Software teams are more formal around their buy vs. Build strategies (when to buy software packages and configure it vs. Building custom systems to support the business.)
They are leading the related to:
- Release Management: having predictable, well-communicated releases with release notes and training
- Portfolio Management: how to prioritize and allocate IT resources across multiple projects and teams
- Traceability/Audits: ensuring any future auditing or compliance tasks are able to be supported
- Customer Support: Ensuring end users have systems and processes to track support tickets and support SLAs
- KPIs: Ensuring SLAs are met between software services and support services
- Budgets: Ensuring a run rate/growth rate for IT budgets is defined (Run Rate is the “break/fix” minimum IT spend for a company, Growth Rate is based on budgeting for projects planned for the year.)
Problems at this Stage
The problems the CTO is solving at this point are focused on:
- Portfolio Management
- Release Management
- Building Leadership Teams
- IT KPI/SLA Tracking
- Budgeting
- Hiring IT Leadership
- Culture
Typical Org Chart Structure - Scaling Stage
Enterprise Level Company
At this point, the software supports a viable business that continues to grow in both complexity and features across many software products and platforms.
Departments are finely tuned and each department has separation of duties. Projects require a PMO to manage the execution of tasks between teams. Auditing requirements and security requirements increase as the company has more liability and risk related to their data and end user experience.
The CTO is responsible for ensuring that the teams perform across multiple levels of discipline across different IT frameworks and best practices such as ITIL, SOC, HIPAA, Agile, Project Management, Product Management, Analytics, Security, Research and Development, and Disaster Recovery.
Problems at this Stage
The problems the CTO is solving at this point are focused on:
- Audits/Compliance
- Security
- Portfolio Management
- Budgeting
- Hiring Executive IT Leadership
- Culture and Employee Retention
Typical Org Chart Structure - Scaling Stage
TLDR
A CTO’s Role and the IT team structure changes as the company evolves from startup to enterprise. The CTO must transform from a hands-on technician to a strategic leader within the organization.

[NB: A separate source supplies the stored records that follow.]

glassy SiAlOx (Si:Al = 53:47) | r²SCAN (remark: a learned potential made the glass) | static dielectric constant 5.47
glassy zirconium lanthanum oxide (La/(Zr+La) = 0.22) | r2SCAN+rVV10 (remark: a learned potential made the glass) | mass per unit volume 5.747 g/cm^3 | tensile modulus 119 GPa | average coordination number of the cations 6.70 | average bond length 2.226 Å | formation energy -3.70 eV atom⁻¹
glassy Ga–Sb–Se (13 at.% Ga, 9 at.% Sb and 78 at.% Se) | r2SCAN+rVV10 (remark: a learned potential made the glass) | mass per unit volume 4.633 g/cm^3 | tensile modulus 18.6 GPa | average bond length 2.456 Å | formation energy -0.184 eV atom⁻¹
glassy Si-Y-O-N (cation ratio Si:Y = 77:23, N/(N+O) = 0.17) | r²SCAN (remark: a learned potential made the glass) | static dielectric constant 7.94
glassy Si-B-O-N (cation ratio Si:B = 62:38, N/(N+O) = 0.41) | r2SCAN with HSE06's shift (remark: a learned potential made the glass) | computed E_Tauc 5.00 eV | optical constant n at 633 nm 1.674
glassy Si-Ta-O-N (cation ratio Si:Ta = 72:28, N/(N+O) = 0.15) | r²SCAN (remark: a learned potential made the glass) | formation energy -2.584 eV atom⁻¹
glassy Sn–Ge–As–Te (14 at.% Sn, 32 at.% Ge, 11 at.% As and 43 at.% Te) | r2SCAN with HSE06's shift (remark: a learned potential made the glass; this method failed a lab check: Tauc gap, between like materials) | computed E_Tauc 0.452 eV
glassy Ge–Sb–Te–Se (14 at.% Ge, 16 at.% Sb, 63 at.% Te and 7 at.% Se) | r2SCAN with HSE06's shift (remark: a learned potential made the glass) | optical constant n at 1550 nm 4.599
glassy tantalum germanium oxide (Ge/(Ta+Ge) = 0.15) | r2SCAN with HSE06's shift (remark: a learned potential made the glass) | computed E_Tauc 4.73 eV | optical constant n at 633 nm 2.036
glassy TaBaTiNbOx (Ta:Ba:Ti:Nb = 52:19:17:12) | r2SCAN with HSE06's shift (remark: a learned potential made the glass) | computed E_Tauc 4.38 eV | optical constant n at 633 nm 2.083
glassy Ge–Te–Se–S (16 at.% Ge, 42 at.% Te, 29 at.% Se and 13 at.% S) | r2SCAN with HSE06's shift (remark: a learned potential made the glass; this method failed a lab check: Tauc gap, between like materials) | computed E_Tauc 0.854 eV
amorphous As29Si12Ge10Se49 | r2SCAN with HSE06's shift (remark: a learned potential made the glass) | optical constant n at 1550 nm 2.680
glassy HfAlSiOx (Hf:Al:Si = 74:19:7) | r2SCAN with HSE06's shift (remark: a learned potential made the glass) | computed E_Tauc 5.49 eV | optical constant n at 633 nm 2.004
glassy silicon strontium oxide (Sr/(Si+Sr) = 0.2) | r²SCAN (remark: a learned potential made the glass) | static dielectric constant 5.99
glassy Zn-In-Sn-O (cation ratio Zn:In:Sn = 56:23:21) | r²SCAN (remark: a learned potential made the glass) | static dielectric constant 14.6
glassy SiZnAlOx (Si:Zn:Al = 63:25:12) | r2SCAN with HSE06's shift (remark: a learned potential made the glass) | computed E_Tauc 4.73 eV | optical constant n at 633 nm 1.568
amorphous In56Ga29Al15 oxide | r²SCAN (remark: a learned potential made the glass) | static dielectric constant 13.4
glassy Ge–S (19 at.% Ge and 81 at.% S) | r2SCAN+rVV10 (remark: a learned potential made the glass) | mass per unit volume 2.343 g/cm^3 | tensile modulus 10.6 GPa | average CN 2.38 | average bond length 2.175 Å | formation energy -0.124 eV atom⁻¹
glassy ZnSnSiWOx (Zn:Sn:Si:W = 46:23:17:14) | r²SCAN (remark: a learned potential made the glass) | static dielectric constant 12.0
glassy Al-Hf-Si-O-N (cation ratio Al:Hf:Si = 60:28:12, N/(N+O) = 0.3) | r²SCAN (remark: a learned potential made the glass) | static dielectric constant 11.2
amorphous Ge23As18Sb18Se41 | r²SCAN (remark: a learned potential made the glass) | static dielectric constant 17.8
amorphous Fe67Si20B7Hf6 | r²SCAN (remark: a learned potential made the glass) | mass per unit volume 7.588 g/cm^3 | average CN 12.1 | average bond length 2.564 Å | formation energy -0.106 eV atom⁻¹
glassy PSiZnBaOx (P:Si:Zn:Ba = 30:27:25:18) | r2SCAN+rVV10 (remark: a learned potential made the glass) | mass per unit volume 3.657 g/cm^3 | tensile modulus 50.7 GPa | average coordination number of the cations 4.83 | average bond length 2.052 Å | formation energy -2.65 eV atom⁻¹
glassy TaSiHfZrOx (Ta:Si:Hf:Zr = 55:29:10:6) | r²SCAN (remark: a learned potential made the glass) | static dielectric constant 12.0
glassy Si-B-Al-O-N (cation ratio Si:B:Al = 77:12:11, N/(N+O) = 0.42) | r²SCAN (remark: a learned potential made the glass) | static dielectric constant 6.28
glassy hafnium silicon oxide (Hf0.53Si0.47O2) | r2SCAN+rVV10 (remark: a learned potential made the glass) | mass per unit volume 5.896 g/cm^3 | tensile modulus 102 GPa | average coordination number of the cations 5.17 | average bond length 1.926 Å | formation energy -3.32 eV atom⁻¹
glassy SnGaHfOx (Sn:Ga:Hf = 50:41:9) | r2SCAN+rVV10 (remark: a learned potential made the glass) | mass per unit volume 6.531 g/cm^3 | tensile modulus 134 GPa | average coordination number of the cations 5.55 | average bond length 2.019 Å | formation energy -2.02 eV atom⁻¹
amorphous Hf54Sr32Nb14 oxide | r2SCAN with HSE06's shift (remark: a learned potential made the glass) | computed E_Tauc 4.87 eV | optical constant n at 633 nm 1.979
glassy SiPAlOx (Si:P:Al = 65:23:12) | r²SCAN (remark: a learned potential made the glass) | static dielectric constant 4.19
amorphous Ga72Sn18Zn10 oxide | r²SCAN (remark: a learned potential made the glass) | static dielectric constant 12.5
glassy AlYHfOx (Al:Y:Hf = 59:29:12) | r²SCAN (remark: a learned potential made the glass) | static dielectric constant 12.6
glassy GeInSnZnOx (Ge:In:Sn:Zn = 30:29:29:12) | r²SCAN (remark: a learned potential made the glass) | static dielectric constant 12.3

Startup: The CTO manages product, architecture, and individual team members.
Product-Market Fit: The CTO continues to manage the product, architecture and team members. Additional project management support may be brought in at this point.
Adoption: The CTO brings in key managers for product execution and brings in expertise across to support operational support (Devops, BI, Customer Success)
Scaling: The CTO starts to build management teams for product execution and begins to mature the IT processes across teams.
Enterprise: The CTO leads a team of executives responsible for individual IT groups (Development, Infrastructure, Customer Success, Integration, Architecture, BI, PMO, Helpdesk) and most projects require organizational alignment for success.